• Questions on the material
#1 List every example of system provided text that the message on LC_CTYPE and CPython names in connection with losing track of how it was decoded.
#2 Check each statement against the message on LC_CTYPE and CPython, answering yes if it agrees and no if it does not, and quote the deciding words exactly: (a) LC_CTYPE controls the encoding for what CPython must decode before its own codec machinery is bootstrapped. (b) Tools written in Rust or Go do not yet assume UTF-8 everywhere. (c) It is a new problem that embedded runtimes can give results different from those at the command prompt.

• Supplied text
Content starts

On 15 December 2016 at 22:39, Toshio Kuratomi <a.badger(a)gmail.com> wrote:
* I'm not 100% certain that LC_CTYPE is the best thing to check.
People will set LC_CTYPE in conjunction with LC_COLLATE to C to get a
predictable sort order.(CTYPE is needed because bytes can be
interpreted as different characters and those differences can affect
sort order.). Changing this will mean that their command line sort
order (ls, sort, etc) could differ from python's sort order. I
haven't thought this fully through or a better way to check for our
actual meaning, though, and perhaps python already uses LC_CTYPE in
ways that would differ from other unix tools?
Yep, LC_CTYPE is the source of all the pain, as it's what controls the
encoding used for everything that CPython needs to decode before it
gets its own codec machinery bootstrapped. Victor Stinner made a
couple of attempts at overriding it later in the interpreter
bootstrapping process (e.g. based on environment variables) after the
codec system was fully up and running, and the problem you end up with
1. Within CPython it's easy to lose track of how you decoded system
provided text like sys.argv, sys.warnoptions, sys._xoptions,
sys.executable, os.env, etc, so "fixing" incorrectly decoded values
later is fragile
2. Even if you *do* get all the details right within CPython, you may
be in trouble again as soon as you call out to a third party C/C++
library, especially GUI toolkits like Tcl/Tk, Qt or Gtk that have a
lot of locale dependent behaviour
His conclusion was that letting the locale-as-seen-by-CPython diverge
from that seen by the rest of the process simply doesn't work, and I
don't have any reason to second guess that conclusion.
However, I'll also note that any tooling written in Rust or Go already
makes the "UTF-8 everywhere" assumption at the level of the language
design, so the proposed change would just move tools written in Python
3 into the same category as those written in those languages (unless
you set PYTHONALLOWCLOCALE to request the old behaviour).
* Thinking about whether this belongs in the library or the
interpreter some more I'm seeing some hefty cons in both directions.
already noted that the con for doing it in the interpreter is that we
get out of sync with other things linking to libpython, therefore
making debugging harder.
Note that CPython already offers a range of "preconfiguration" APIs
that allow applications embedding the runtime to override otherwise
environment based configuration settings. In particular
was added specifically so Blender could just tell the Python 3 runtime
"configure the standard streams like *this*", rather than having to
persuade CPython to guess the right answer.
So the fact embedded runtimes can give you different results from what
you get at the command prompt isn't a *new* problem.

Content ends

• Provided material
Content starts

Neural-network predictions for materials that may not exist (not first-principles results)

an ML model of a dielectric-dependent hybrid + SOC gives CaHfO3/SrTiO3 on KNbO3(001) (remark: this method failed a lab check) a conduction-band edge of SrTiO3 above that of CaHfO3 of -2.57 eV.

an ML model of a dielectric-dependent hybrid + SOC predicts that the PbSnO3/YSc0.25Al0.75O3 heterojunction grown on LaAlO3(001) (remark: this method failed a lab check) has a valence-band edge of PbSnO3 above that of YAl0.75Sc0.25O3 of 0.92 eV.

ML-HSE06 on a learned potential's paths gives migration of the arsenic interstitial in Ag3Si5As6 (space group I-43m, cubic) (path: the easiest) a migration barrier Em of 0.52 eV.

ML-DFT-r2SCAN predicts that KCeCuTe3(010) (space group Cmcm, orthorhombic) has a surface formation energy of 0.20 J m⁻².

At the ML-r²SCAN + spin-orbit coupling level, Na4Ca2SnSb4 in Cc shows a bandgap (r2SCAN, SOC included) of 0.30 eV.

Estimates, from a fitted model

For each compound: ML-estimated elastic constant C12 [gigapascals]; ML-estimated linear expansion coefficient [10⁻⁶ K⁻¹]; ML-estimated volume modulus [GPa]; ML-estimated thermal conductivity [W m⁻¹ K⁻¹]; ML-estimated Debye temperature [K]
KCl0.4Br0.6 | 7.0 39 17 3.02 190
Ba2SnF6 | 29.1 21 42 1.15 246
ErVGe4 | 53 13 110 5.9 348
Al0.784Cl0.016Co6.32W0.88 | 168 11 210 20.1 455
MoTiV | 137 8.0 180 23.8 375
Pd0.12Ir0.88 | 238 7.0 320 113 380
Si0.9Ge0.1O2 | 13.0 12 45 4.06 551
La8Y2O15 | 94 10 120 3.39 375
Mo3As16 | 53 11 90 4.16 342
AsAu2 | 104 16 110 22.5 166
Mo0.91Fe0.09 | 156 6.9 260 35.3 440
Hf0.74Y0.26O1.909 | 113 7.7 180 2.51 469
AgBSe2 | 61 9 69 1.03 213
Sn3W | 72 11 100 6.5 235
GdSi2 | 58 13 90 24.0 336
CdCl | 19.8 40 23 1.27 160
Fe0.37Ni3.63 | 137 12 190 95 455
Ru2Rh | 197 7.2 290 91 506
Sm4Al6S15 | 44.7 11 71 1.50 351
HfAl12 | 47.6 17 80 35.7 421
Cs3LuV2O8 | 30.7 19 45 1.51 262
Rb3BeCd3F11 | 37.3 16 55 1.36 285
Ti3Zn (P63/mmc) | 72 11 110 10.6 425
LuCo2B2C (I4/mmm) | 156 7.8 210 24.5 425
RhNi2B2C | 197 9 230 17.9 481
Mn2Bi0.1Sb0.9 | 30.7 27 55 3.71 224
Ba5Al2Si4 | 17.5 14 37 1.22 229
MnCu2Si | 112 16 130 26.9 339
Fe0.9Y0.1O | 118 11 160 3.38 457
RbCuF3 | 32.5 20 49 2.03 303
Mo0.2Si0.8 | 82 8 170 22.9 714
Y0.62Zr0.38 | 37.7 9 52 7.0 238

Content ends

• Exercise solutions
#1
- sys.argv
- sys.warnoptions
- sys._xoptions
- sys.executable
- os.env

#2
(a) Yes: "it's what controls the encoding used for everything that CPython needs to decode before it gets its own codec machinery bootstrapped"
(b) No: "any tooling written in Rust or Go already makes the "UTF-8 everywhere" assumption"
(c) No: "the fact embedded runtimes can give you different results from what you get at the command prompt isn't a *new* problem"